The NumPy vs PyArrow choice: Size Matters
However, while PyArrow was comfortably and noticeably faster on this dataset, it doesn't mean that PyArrow is always the best choice. As I concluded in the last set of research, the default versus PyArrow is still a choice. For the smaller Lahman-style files I use most often in league work, pandas default was frequently as fast or faster in absolute terms, and the differences were too small to justify optimizing around.
That was always to be expected and while I knew there was a cut off somewhere on my machine, I really wasn't sure where that was. Today, while I'm still not exactly sure, I can still look back at one of the really intersting data points from the very first test that I ran on raw csv read speeds.
If you sort that first dataset by size, you will see that PyArrow starts to show improvements at 66.7 KB. All 8 files smaller than that were all faster with the pandas-default. The largest file where pandas default won was only 29.1 KB, leaving a large unexplored gap between that result and the first PyArrow win at 66.7 KB. With the baseball dataset that I use the most, the biggest single file speedup was a whopping 140 milliseconds. :)

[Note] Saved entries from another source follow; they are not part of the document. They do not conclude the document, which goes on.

First-principles data

Formula & Symmetry & Case & Method & Remark & Result \\
\hline
La$_{4}$PS$_{3}$ & I4/mmm & - & r2SCAN+rVV10 & - & shear modulus G 47 GPa; tensile modulus 119 GPa \\
Ti$_{2}$Nb$_{2}$SiC$_{3}$ & P6$_{3}$/mmc & - & DFT (r2SCAN) & - & shear modulus G 130 GPa; tensile modulus 331 GPa \\
Ba3ZnO4 & Pnma & (111) surface & DFT (r2SCAN) & perhaps lowered by a distortion & surface energy per unit area 0.5 J/m^2 \\
ZrPtCu$_{4}$ & F$\bar{4}$3m & - & DFT (r2SCAN) & - & computed band gap 0.0 eV \\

At that point, 140 milliseconds doesn't exist when I look at total timing for the types of scripts I run to prepare the data for our managers. It's not even a fraction worth considering and makes such a small blip in overall runtimes that it's the last thing I would optimize. Hence as I said earlier, this isn't really a choice I would make for fantasy baseball data because it really doesn't matter.
With massive datasets however, it matters a lot.
Concluding remarks and future research
Right now, I feel like the Numpy versus PyArrow question has enough data to mostly be left behind. I have a few more questions that this data uncovered that I will start looking into separately. For example, I am very interested in parquet now and plan to run some benchmarking on that format. And as mentioned earlier, I want to look at the how the Yankees and Mets performance trickles down into Yellow taxi trip data.
There is no possible way that a Yankees fan armed with data that indicates his favourite team's performance has an economic impact could possibly go wrong.